You open a Power BI dashboard at 9 a.m., and it immediately scolds you for expired credentials. Half your data sources stall, and your manager wants numbers before stand-up. That’s the point where you realize security needs automation, not blame. Azure Key Vault Power BI solves exactly that mess.
Azure Key Vault is Microsoft’s fortress for secrets—connection strings, passwords, keys. Power BI is the brand’s visualization engine tied to almost every enterprise dataset known to man. Together, they can safely connect report refreshes to protected data without passing raw credentials through your desktop or workspace. The result is visibility without exposure.
Here is how it fits. You store your database connection string or API key inside Azure Key Vault. Power BI accesses it through Managed Identities assigned to the workspace or the dataset refresh process. Instead of embedding secrets in dataset parameters, Power BI authenticates to Key Vault, retrieves the secret dynamically, and proceeds with refresh. The credential rotation happens in one place, and every dependent dataset instantly benefits.

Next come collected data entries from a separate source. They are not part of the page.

Estimated by a model fitted to DFT

ML-predicted r²SCAN+rVV10 gives a cubic LuMg(100)/tetragonal Nb5Si3(100) junction a W_sep of 3.3 J m-2.
ML-predicted r²SCAN+rVV10 predicts that Ir(111)/Nb2O5(111) (B-type pentoxide type) (remark: this method failed a lab check: a work of adhesion's change between two substrates) has a W_sep of 1.4 J m-2.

Estimated by a model fitted to DFT

lanthanum monosulfide (100) on a ZrIr3 (110) substrate
functional: ML-r²SCAN+rVV10
work of separation: 2.79 J/m²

Machine-learning estimates, not calculations

SmRh (111) (Pm-3m) with a TaGe2 (0001) (P6222) overlayer was studied in surrogate r2SCAN+rVV10, where its work of separation equals 3.38 J/m^2.
Zr3AlN (001) (Cmcm) with a TiB2 (10-11) (P6/mmm) overlayer was studied in surrogate r2SCAN+rVV10, where its work of separation equals 3.25 J/m^2.
ZrW2 (111) (Fd-3m) with a DyH2 (111) (Fm-3m) overlayer was studied in surrogate r2SCAN+rVV10, where its work of separation equals 2.89 J/m^2.
Pnnm PtGe2(101) on Fm-3m Na2O(111) was studied in surrogate r2SCAN+rVV10 (remark: this method failed a lab check: work of separation), where its work of separation equals 0.82 J/m^2.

Rough figures, taken from calculations and perturbed at random.

Based on approximate r²SCAN+rVV10 with HSE06 band edges, the valence band offset E_v(HfS2) − E_v(CdBr2) for a vertical CdBr2/HfS2 heterostructure of monolayers (remark: this method failed a lab check: barrier for holes) is estimated at 1.4 eV.
Our approximate HSE06 estimate of the complex binding energy for neutral pair from neutral constituents (positive means attraction) for Al on La's site next to Al on La's site in hexagonal La2O3 (P-3m1) is 0.2 eV.
The minimum segregation energy obtained with approximate r2SCAN for Ti in the Rh matrix (T = 400 K) is about 0.01 eV.
The approximate r2SCAN ΔE relative to the closest pair (lowest found, q = -2, d = 4.9 Å) for S on P's site next to a vacancy of In in zinc-blende InP (F-43m) (remark: S_P–v_In can rearrange into a lower defect) is 0.74 eV.
The two-dimensional migration barrier ΔE_m in the (0 1 0) plane (upper limit) for silver diffusing interstitially in polar orthorhombic HfO2 (+1 charge state), according to approximate r2SCAN, is about 1.2 eV.

We used a machine-learned model to estimate what the named method would give for every value below; these are not calculations or measurements. Some random noise has been added.

Estimated r2SCAN predicts the segregation energy for a single Zr interstitial in the interfacial region of Hf5Ge3 (Mn5Si3 type)/Si(110) (remark: an idealized interface) to be -3.7 eV.
Result for an extra Mo atom between lattice sites at the interface that Ge(001) forms with ZrGe (FeB type) (remark: an idealized interface), estimated r2SCAN level, segregation energy (negative when the best interface site is more stable than a site inside the semiconductor): -3.24 eV.
Checked the estimated r2SCAN interfacial segregation energy (energy at the preferred interface site, taking the semiconductor interior as zero) for interstitial F at the interface that Si(111) forms with Gd5Si3 (relaxed from COD 1533596) (remark: an idealized interface) and got -3.7 eV.
For the TaN/Si(111) heterointerface hosting C on the Si sublattice (remark: an idealized interface), the interfacial segregation energy (energy at the preferred interface site, taking the semiconductor interior as zero) at the estimated r2SCAN level of theory is -1.53 eV.
Q: What is the estimated r2SCAN dopant segregation energy for W at an interstitial site at the buried interface of amorphous SiO2-covered Ge(001) (remark: an idealized interface; a learned potential made the glass)? A: about -0.59 eV.
In the case of the Zn_Ge substitutional defect where PtGe2 meets Ge(111) (remark: an idealized interface), the bulk-to-interface segregation energy from estimated r2SCAN is about -0.7 eV.
The estimated r2SCAN result for the segregation energy per dopant atom of the B_Si substitutional defect located at the Si(001)/Ag3Sn boundary (remark: an idealized interface) is -0.36 eV.
For an interface between Ni3Ge (Cu3Au type) and Si(110) containing a single C interstitial (remark: an idealized interface), the interfacial dopant segregation energy expected from estimated r2SCAN is -2.22 eV.
Estimated r2SCAN | an interstitial Fe atom at the junction of YGe and SiGe(001) (remark: an idealized interface) | interface segregation energy | -1.8 eV
At the estimated r2SCAN level, the segregation energy (negative when the best interface site is more stable than a site inside the semiconductor) for a single Te atom replacing Si sitting between the Nb3Rh film and the Si(001) surface (remark: an idealized interface) is -1.18 eV.
At the estimated r2SCAN level, the minimum segregation energy (interface minus semiconductor interior, at the most favourable site) for an interstitial Ag atom at an interface site in the Pb/Si(111) stack (remark: an idealized interface) is about -2.32 eV.
For reference, the estimated r2SCAN segregation energy (final minus initial energy as the dopant leaves the semiconductor interior for the best interface site) for the Ge_Si substitutional defect at the boundary between Si(111) and a film of LaCu2 (remark: an idealized interface) is about -0.3 eV.
For an interstitial Cr atom at the buried interface of amorphous Dy0.9Si0.1O1.55-covered SiGe(001) (remark: an idealized interface; a learned potential made the glass), the interfacial dopant segregation energy expected from estimated r2SCAN is -7.1 eV.
Estimates for ideal, clean interfaces

{"formula": "TaSb2(10-1)/Ca4Sb2O(001) interface", "xc": "ML-predicted r²SCAN+rVV10", "remark": "this method failed a lab check: work of separation", "work of separation [J/m2]": 0.57}
{"formula": "LiGa(111)/TiSi2(010) [Fddd] interface", "xc": "ML-predicted r²SCAN+rVV10", "work of separation [J/m2]": 1.36}
{"formula": "interface between Co(0001) and CaWO4(001) (scheelite type)", "xc": "ML-predicted r²SCAN+rVV10", "remark": "this method failed a lab check: a work of adhesion's change between two substrates", "work of separation [J/m2]": 0.98}
{"formula": "Ca2Ta2O7(110)/HfS3(001) interface", "xc": "ML-predicted r²SCAN+rVV10", "work of separation [J/m2]": 0.29}
{"formula": "P-3m1 TiTe2(0001) on Cmce CoGe2(111)", "xc": "ML-predicted r²SCAN+rVV10", "work of separation [J/m2]": 0.62}
{"formula": "V8N(100)/V(100) interface", "xc": "ML-predicted r²SCAN+rVV10", "work of separation [J/m2]": 4.86}
{"formula": "P-62m NaO(10-10) on Fm-3m Mg2Si(110)", "xc": "ML-predicted r²SCAN+rVV10", "work of separation [J/m2]": 1.4}
{"formula": "Ir(110)/WN(0001) interface", "xc": "ML-predicted r²SCAN+rVV10", "work of separation [J/m2]": 6.37}
{"formula": "ZrW2(111)/HoHg(110) interface", "xc": "ML-predicted r²SCAN+rVV10", "work of separation [J/m2]": 3.39}
{"formula": "Th(100)/CdTe(110) interface", "xc": "ML-predicted r²SCAN+rVV10", "remark": "this method failed a lab check: work of separation", "work of separation [J/m2]": 1.58}
{"formula": "Ag2BaSnS4(001)/BaNiF6(10-10) interface", "xc": "ML-predicted r²SCAN+rVV10", "work of separation [J/m2]": 0.83}
{"formula": "AlGaN2(100) [wurtzite (11-20)]/Li2O(111) interface", "xc": "ML-predicted r²SCAN+rVV10", "work of separation [J/m2]": 1.33}
{"formula": "LiZnP(110)/Ge(110) interface", "xc": "ML-predicted r²SCAN+rVV10", "work of separation [J/m2]": 1.78}
{"formula": "FePd(001)/TmIn3(111) interface", "xc": "ML-predicted r²SCAN+rVV10", "work of separation [J/m2]": 2.85}
{"formula": "Mo3Te4(10-11)/Al(111) interface", "xc": "ML-predicted r²SCAN+rVV10", "work of separation [J/m2]": 0.95}
{"formula": "WN(10-12)/LiI(110) interface", "xc": "ML-predicted r²SCAN+rVV10", "remark": "this method failed a lab check: work of separation", "work of separation [J/m2]": 1.09}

Surrogate-model predictions

[ML-HSE06] ferroelectric orthorhombic HfO2, Na on Hf's site next to interstitial H (remark: shallow levels aren't counted): energy of the -2/-4 transition above the valence band top = 4.59 eV
[ML-predicted HSE06] SiC, +2 state of diffusing Ni interstitials, 3C: migration barrier = 2.9 eV
[ML-estimated HSE06] monoclinic ZrO2 (P21/c), nearest-neighbour pair of one Li atom in an interstitial position and a single Ba atom replacing Zr: Fermi-level-dependent binding energy at the conduction band's bottom = 0.4 eV
[ML-predicted HSE06 hybrid DFT] wurtzite GaN (P63mc), Mg on Ga's site next to interstitial vanadium (V, which isn't a vacancy) (remark: shallow levels aren't counted): transition level above valence band (+2/+1) = 1.81 eV
[ML-predicted HSE06] α-Al2O3, nearest-neighbor pair of Sr on the Al site and Nb in place of one Al atom (remark: shallow levels aren't counted): -2/-3 thermodynamic level (from VBM) = 8.04 eV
Estimated by a model fitted to DFT

- 4H-SiC, vacancy-F pair (V(C)–F(i)): surrogate HSE06 pair binding energy (positive = bound) for neutral pair from neutral constituents 4.31 eV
Rough figures, taken from calculations and perturbed at random.

At the approximate r2SCAN+rVV10 with HSE06 band edges level, the conduction band offset (LaOCl relative to CH) for the LaOCl/CH vdW heterojunction is -1.31 eV.
Approximate r2SCAN+rVV10 predicts the ideal work of separation (W_sep) for F-43m BeS(111)B on P21/m V2O5(001) to be about 1.10 J m⁻².
The approximate HSE06 (0/1-) defect level above the top of the valence band for Si on Ga's site next to a vacancy of As in zinc-blende GaAs (F-43m) (remark: Si_Ga–v_As(-1) can rearrange into a lower defect; Si_Ga–v_As can rearrange into a lower defect) is 1.1 eV.
The entry for the InAs/GaSb(001) heterostructure with an interfacial Ga atom replaced by B (1.33×10¹⁴ per cm²) records the approximate HSE06 segregation energy E_seg from the GaSb interior as about -0.07 eV.
For a F–vacancy defect pair (F_S–V_S) in 2H-MoS₂ (No. 194) (remark: F_S–v_S(+1) has its parts in two layers), the (1+/0) defect level below the bottom of the conduction band expected from approximate HSE06 is 0.9 eV.
Approximate r2SCAN puts the max. E_TS over solute jumps for migration of the Cu_Ni–V_Ni pair in fluorite-type NiSi₂ (remark: In r2SCAN the search met a form with two or more host atoms on other elements' sites, 2.9 eV under the path's top) at about 3.06 eV.
For reference, the approximate HSE06 E_m along [0 1 0] for As diffusing interstitially in θ-Al₂O₃ (singly negative) is about 0.5 eV.
We report the approximate r2SCAN+rVV10 with HSE06 band edges conduction band offset (ZrO₂ relative to BaSb₂O₆) for a cubic ZrO₂(110)/trigonal BaSb₂O₆(101̄2) heterostructure as about 1.16 eV.
Estimated migration energy (E_m) for three-dimensional transport for H migration by the interstitial mechanism in Sc2O3 (Ia-3, bixbyite, charge +1) (approximate r2SCAN): 0.87 eV.
The approximate HSE06 functional places the energy at the Ge site in bulk Si₀.₇₅Ge₀.₂₅ relative to the main interface site for substitutional Bi on Ge or Si sites at the Si₀.₇₅Ge₀.₂₅/Si(001) interface (1.69×10¹⁴ per cm²) (remark: the alloy is an ordered stand-in) at about 0.0 eV.
Going by approximate r2SCAN, the band offset shift (In₀.₅Al₀.₅As − InP) for Sb in place of As or P at the interface of In0.5Al0.5As on InP(001) (0.72×10¹⁴ per cm²) should be 0.02 eV.
As for PtSeS on PtSTe (remark: this method failed a lab check: barrier for holes), the valence band offset (PtSTe relative to PtSeS) with approximate r2SCAN+rVV10 with HSE06 band edges comes out at about 1.1 eV.
The short answer is that the approximate HSE06 pairing energy (neutral defects, positive means attraction) for N on O's site next to a vacancy of Cu in Cu2O (Pn-3m) (remark: the host may rearrange around v_Cu(0)) is -0.1 eV.
Estimated (3+/2+) defect level above the top of the valence band for Ti on Hf's site next to interstitial N in monoclinic HfO2 (P21/c) (remark: Ti_Hf–N_i can rearrange into a lower defect) (approximate HSE06): 1.47 eV.
Our approximate HSE06 estimate of the pairing energy (neutral defects, positive means attraction) for a Si–vacancy defect pair (Si_Ge–V_Ge) in tetragonal GeO₂ (remark: the host may rearrange around Si_Ge–v_Ge(0); Si_Ge–v_Ge can rearrange into a lower defect; v_Ge(0) can rearrange into a lower defect; the host may rearrange around v_Ge(0); v_Ge can rearrange into a lower defect) is 0.31 eV.
In the approximate HSE06 description of migration of the Sc_Zn–V_Zn pair in zinc-blende ZnS (singly negative), the max. E_TS over solute jumps is 0.8 eV.

To the reader: each result here is what a machine-learned model estimates the named functional would give, not a calculation or measurement. Some random noise has been added.

Checked the surrogate HSE06 binding energy (drop in energy from two distant neutral defects to one neutral pair) for a pair of adjacent defects in 3C-SiC comprising the F-on-C substitution and the Ge_Si substitutional defect and got about 1.0 eV.
Checked the surrogate r2SCAN+rVV10 work of separation (relaxed separated slabs minus the joined interface, per unit area, with the impurity on its preferred side) for Al(111) on Ti-ended TiB2(0001) (aluminium diboride structure) with 5.4 atoms of B per square nanometre trapped beneath the film (remark: this method has passed no lab check, and failed one on pairs that react) and got about 3.5 J/m2.
Surrogate HSE06 pairwise binding energy for the nearest-neighbour configuration of one Ni atom in an interstitial position and the Cl_O substitutional defect in In2O3 (remark: all defects neutral): about -0.2 eV.
The surrogate r2SCAN functional places the relaxed adhesion energy (work per area to split the interface, minimized over which surface keeps the impurity) for the Au(111)/Re-ended rhenium diboride-type ReB2(0001) junction incorporating 5.9 C atoms per square nanometre (remark: not checked against measurements) at 2.3 J/m2.
Our surrogate r2SCAN estimate of the work of adhesion (energy per area to part the interface into relaxed surfaces, leaving the impurity where the energy is lower) for a film of Pt(111) on B-ended rhenium diboride-type ReB2(0001) with Mg at 3/4 monolayer coverage at the interface (remark: not checked against measurements) is 2.55 J/m2.
Surrogate r2SCAN predicts the segregation energy (negative when the best interface site is more stable than a site inside the semiconductor) for one Si atom in place of a host Ge atom at the boundary between Ge(110) and a film of Tl (hcp) (remark: an idealized interface) to be 0.4 eV.
Surrogate HSE06 | a monovacancy with one B and three Bi substituted in its first shell in germanium (remark: all defects neutral) | total vacancy-dopant binding energy | 5.3 eV

Estimates for ideal, clean interfaces

With surrogate r²SCAN+rVV10, we obtain for a film of K2PdCl4(001) on BaS3(001) an interfacial work of separation of 0.21 J/m².
Calculations on a film of Ac(100) on GaP(110) with surrogate r²SCAN+rVV10 (remark: this method failed a lab check: work of separation) yield an interfacial work of separation of 1.79 J/m².
Calculations on a film of NaScO2(10-14) on cubic CdSe(110) with surrogate r²SCAN+rVV10 yield an interfacial work of separation of 0.41 J/m².
Calculations on a film of MoP(0001) on Ti3O(0001) with surrogate r²SCAN+rVV10 yield an interfacial work of separation of 5.27 J/m².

Estimated by a model fitted to DFT

1. Ti (0001) (P63/mmc)/HfGe2 (021) (Cmcm) interface: ML-r²SCAN+rVV10 work of separation 3.74 J/m2
2. Hf3AlN (001) (Cmcm)/ZrSi2 (021) (Cmcm) interface: ML-r²SCAN+rVV10 work of separation 2.94 J/m2
3. Mo3Ga (111) (Pm-3n)/PtIn2 (111) (Fm-3m) interface: ML-r²SCAN+rVV10 work of separation 2.78 J/m2
4. AgMg(110) on Y2Si2O7(110) (thortveitite structure): ML-r²SCAN+rVV10 (remark: this method failed a lab check: a work of adhesion's change between two substrates) work of separation 1.05 J/m2
5. V3B4 (112) (Immm)/BeO (10-10) (P63mc) interface: ML-r²SCAN+rVV10 (remark: this method failed a lab check: work of separation) work of separation 1.3 J/m2
6. Sr (10-10) (P63/mmc)/TiAl3 (001) (I4/mmm) interface: ML-r²SCAN+rVV10 work of separation 1.69 J/m2
7. K(110) on Sb2O3(100) (valentinite structure): ML-r²SCAN+rVV10 (remark: this method failed a lab check: a work of adhesion's change between two substrates) work of separation 0.51 J/m2
8. Ti2GaC (0001) (P63/mmc)/Cu3TaSe4 (110) (P-43m) interface: ML-r²SCAN+rVV10 (remark: this method failed a lab check: work of separation) work of separation 2.5 J/m2
9. I4/mmm RbAgO(101) on R-3c Al6Ge5(10-11): ML-r²SCAN+rVV10 work of separation 0.81 J/m2
10. Cmcm Pd3S(111) on Fm-3m Au(111): ML-r²SCAN+rVV10 work of separation 2.59 J/m2
11. In (101) (I4/mmm)/InP (110) (F-43m) interface: ML-r²SCAN+rVV10 (remark: this method failed a lab check: work of separation) work of separation 0.82 J/m2
12. Fd-3m YPt2(111) on I4/mmm TiAl3(001): ML-r²SCAN+rVV10 work of separation 3.94 J/m2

Estimates for ideal, clean interfaces

P63/m Nb3Se4(10-10) on Fm-3m RbBr(100)
functional: surrogate r²SCAN+rVV10
remark: this method failed a lab check: work of separation
work of separation (WoS): 0.46 J/m2

orthorhombic KO(010) on a cubic CaF2(110) substrate
functional: surrogate r²SCAN+rVV10
work of separation (WoS): 0.56 J/m2

orthorhombic CrB(111) on a monoclinic TaSb2(001) substrate
functional: surrogate r²SCAN+rVV10
work of separation (WoS): 3.63 J/m2

cubic Pt(100) on a cubic Li2Te(110) substrate
functional: surrogate r²SCAN+rVV10
remark: this method failed a lab check: work of separation
work of separation (WoS): 1.92 J/m2

TiO2-terminated BaTiO3(001) covered by Ga(010)
functional: surrogate r²SCAN+rVV10
remark: this method failed a lab check: a work of adhesion's change between two substrates
interfacial cleavage energy: 1.02 J/m2

tetragonal WSi2(110) on an orthorhombic InSbS3(001) substrate
functional: surrogate r²SCAN+rVV10
remark: this method failed a lab check: work of separation
work of separation (WoS): 1.01 J/m2

cubic PrPt2(100) on a trigonal SiTe2(01-11) substrate
functional: surrogate r²SCAN+rVV10
work of separation (WoS): 2.23 J/m2

cubic TbAs(100) on a tetragonal TaP(001) substrate
functional: surrogate r²SCAN+rVV10
work of separation (WoS): 2.59 J/m2

Fm-3m Ag(111) on C2/m In2Si2O7(110)
functional: surrogate r²SCAN+rVV10
remark: this method failed a lab check: work of separation
work of separation (WoS): 0.98 J/m2

tetragonal Nb21S8(100) on a rhombohedral CaGa2As2(11-20) substrate
functional: surrogate r²SCAN+rVV10
remark: this method failed a lab check: work of separation
work of separation (WoS): 2.15 J/m2

orthorhombic Cu3AsS4(010) on an orthorhombic ZnSiN2(100) substrate
functional: surrogate r²SCAN+rVV10
work of separation (WoS): 1.23 J/m2

cubic Ni3Ge(110) on a trigonal ZrTe2(0001) substrate
functional: surrogate r²SCAN+rVV10
work of separation (WoS): 1.81 J/m2

tetragonal Nb21S8(100) on a hexagonal Nb3S4(10-10) substrate
functional: surrogate r²SCAN+rVV10
work of separation (WoS): 1.92 J/m2

tetragonal BaWO4(101) on a tetragonal CuBS2(101) substrate
functional: surrogate r²SCAN+rVV10
work of separation (WoS): 0.59 J/m2

cubic Ir(110) on a cubic Cr(110) substrate
functional: surrogate r²SCAN+rVV10
work of separation (WoS): 5.66 J/m2

cubic ScAl3(110) on an orthorhombic TlF(100) substrate
functional: surrogate r²SCAN+rVV10
remark: this method failed a lab check: work of separation
work of separation (WoS): 0.73 J/m2

tetragonal Ga2Te5(100) on an orthorhombic Cu2CdSiSe4(010) substrate
functional: surrogate r²SCAN+rVV10
work of separation (WoS): 0.31 J/m2

cubic SrTiO3(110) on a tetragonal AlInP2(001) [zincblende (100)] substrate
functional: surrogate r²SCAN+rVV10
work of separation (WoS): 0.73 J/m2

cubic RuTe2(111) on a trigonal CaMg2Sb2(0001) substrate
functional: surrogate r²SCAN+rVV10
work of separation (WoS): 1.01 J/m2

Fm-3m ScSb(100) on I-42d CuAlTe2(110)
functional: surrogate r²SCAN+rVV10
remark: this method failed a lab check: work of separation
work of separation (WoS): 0.69 J/m2

Fm-3m CdO(100) on Fm-3m BaS(100)
functional: surrogate r²SCAN+rVV10
work of separation (WoS): 0.67 J/m2

tetragonal YSi2(001) on a rhombohedral RbHoS2(11-20) substrate
functional: surrogate r²SCAN+rVV10
remark: this method failed a lab check: work of separation
work of separation (WoS): 0.68 J/m2

Pm-3m PdCu3(100) on R-3c LaAlO3(01-12)
functional: surrogate r²SCAN+rVV10
remark: this method failed a lab check: work of separation
work of separation (WoS): 1.36 J/m2

tetragonal TiAl(001) on a cubic TaIr3(111) substrate
functional: surrogate r²SCAN+rVV10
work of separation (WoS): 5.57 J/m2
Estimates for ideal, clean interfaces

compound & theory & remark & work of separation [J m-2] \\
\hline
C15 NdPt₂(111) covered by hexagonal NbN(101̄0) & ML-r2SCAN+rVV10 & - & 2.43 \\
Pm-3m MgAu(110) on I41/amd Sn(110) & ML-r2SCAN+rVV10 & - & 1.39 \\
cubic KBr(100) covered by cubic La(111) & ML-r2SCAN+rVV10 & this method failed a lab check: work of separation & 0.38 \\
hexagonal NbSi₂(0001) covered by fcc Ac(110) & ML-r2SCAN+rVV10 & - & 2.2 \\
Bi(0001) on BN(110) (zinc blende structure) & ML-r2SCAN+rVV10 & this method failed its lab check & 0.45 \\
tetragonal MnIr(112) covered by cubic MgPd(110) & ML-r2SCAN+rVV10 & - & 3.22 \\
fcc Cu(100) covered by B2 YAg(111) & ML-r2SCAN+rVV10 & - & 2.67 \\
cubic Rb₂Se(110) covered by orthorhombic Ge₂ON₂(100) & ML-r2SCAN+rVV10 & - & 1.37 \\
trigonal La₂O₂S(0001) covered by cubic TaIr₃(110) & ML-r2SCAN+rVV10 & this method failed a lab check: work of separation & 1.83 \\
Pm-3m CoAl(100) on Fdd2 Au2O3(110) & ML-r2SCAN+rVV10 & this method failed a lab check: work of separation & 5.53 \\
I4/mcm Fe2B(101) on I-42m Cu2HgGeS4(110) & ML-r2SCAN+rVV10 & this method failed a lab check: work of separation & 1.7 \\
hexagonal Hf(101̄0) covered by fcc Au(111) & ML-r2SCAN+rVV10 & - & 3.99 \\
rhombohedral Bi₂Te₃(0001) covered by orthorhombic Fe₃C(010) & ML-r2SCAN+rVV10 & this method failed a lab check: work of separation & 1.86 \\
Fm-3m Al(110) on P21/m In6S7(100) & ML-r2SCAN+rVV10 & this method failed a lab check: work of separation & 1.26 \\
hexagonal YCu₅(0001) covered by hexagonal CuS(0001) & ML-r2SCAN+rVV10 & - & 2.5 \\
P63/mmc Ti2AlN(0001) on P6/mmm NbB2(0001) & ML-r2SCAN+rVV10 & - & 7.32 \\
R-3m RbSmO2(10-14) on F-43m InAs(110) & ML-r2SCAN+rVV10 & - & 0.55 \\
hexagonal Ti₂AlC(0001) covered by cubic ScSb(100) & ML-r2SCAN+rVV10 & - & 2.85 \\
orthorhombic Sr₂In₂O₅(100) covered by fcc Pt(100) & ML-r2SCAN+rVV10 & this method failed a lab check: work of separation & 2.14 \\
orthorhombic In₄Te₃(010) covered by chalcopyrite CuInTe₂(001) & ML-r2SCAN+rVV10 & - & 0.6 \\
zircon-type CaCrO₄(101) covered by trigonal ZrTe₂(0001) & ML-r2SCAN+rVV10 & this method failed a lab check: work of separation & 0.29 \\
tetragonal SmSF(001) covered by orthorhombic Ru₅Si₃(110) & ML-r2SCAN+rVV10 & this method failed a lab check: work of separation & 1.97 \\
I4/mmm Pt2Si(101) on Fm-3m Pb(111) & ML-r2SCAN+rVV10 & - & 1.92 \\
orthorhombic Sr₃As₄(010) covered by orthorhombic BiTi₈O₇(010) & ML-r2SCAN+rVV10 & this method failed a lab check: work of separation & 1.12 \\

Estimated by a model fitted to DFT

* cubic V (111)/cubic Rb₂PbCl₆ (111) stack: ML-r²SCAN+rVV10 (remark: this method failed a lab check: work of separation) work of separation per unit area 2.86 J/m^2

Machine-learning estimates, not calculations

P4/nmm AcOBr(001) on R-3m AgInO2(01-12) | estimated r²SCAN+rVV10 | work of separation: 0.36 J/m²
cubic yttrium dodecaboride (100)/hexagonal YGa2 (10-11) stack | estimated r²SCAN+rVV10 | work of separation: 2.65 J/m²
Al-ended Ti2AlN (0001)–ruthenium (0001) interface | estimated r²SCAN+rVV10 (remark: this method has passed no lab check, and failed one on pairs that react) | work of separation: 4.41 J/m²
monoclinic tantalum pentoxide (100)/orthorhombic ScAlN2 (010) [wurtzite (10-10)] stack | estimated r²SCAN+rVV10 | work of separation: 2.03 J/m²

To do it right, map precise permissions. In Azure RBAC, grant Power BI’s service principal only get and list rights on those specific secrets. Avoid using contributor roles—they’re too broad. Set a rotation policy for secrets every 30 or 60 days. When rotation triggers, Power BI automatically pulls the latest value on the next refresh. No human steps required, no messy spreadsheets tracking “who updated what.”
Quick answer: How do I connect Power BI to Azure Key Vault?
Assign a managed identity to your Power BI workspace, grant it read access to the Key Vault secrets, and reference those secrets in your dataset configuration. Authentication happens through Azure AD, not stored credentials.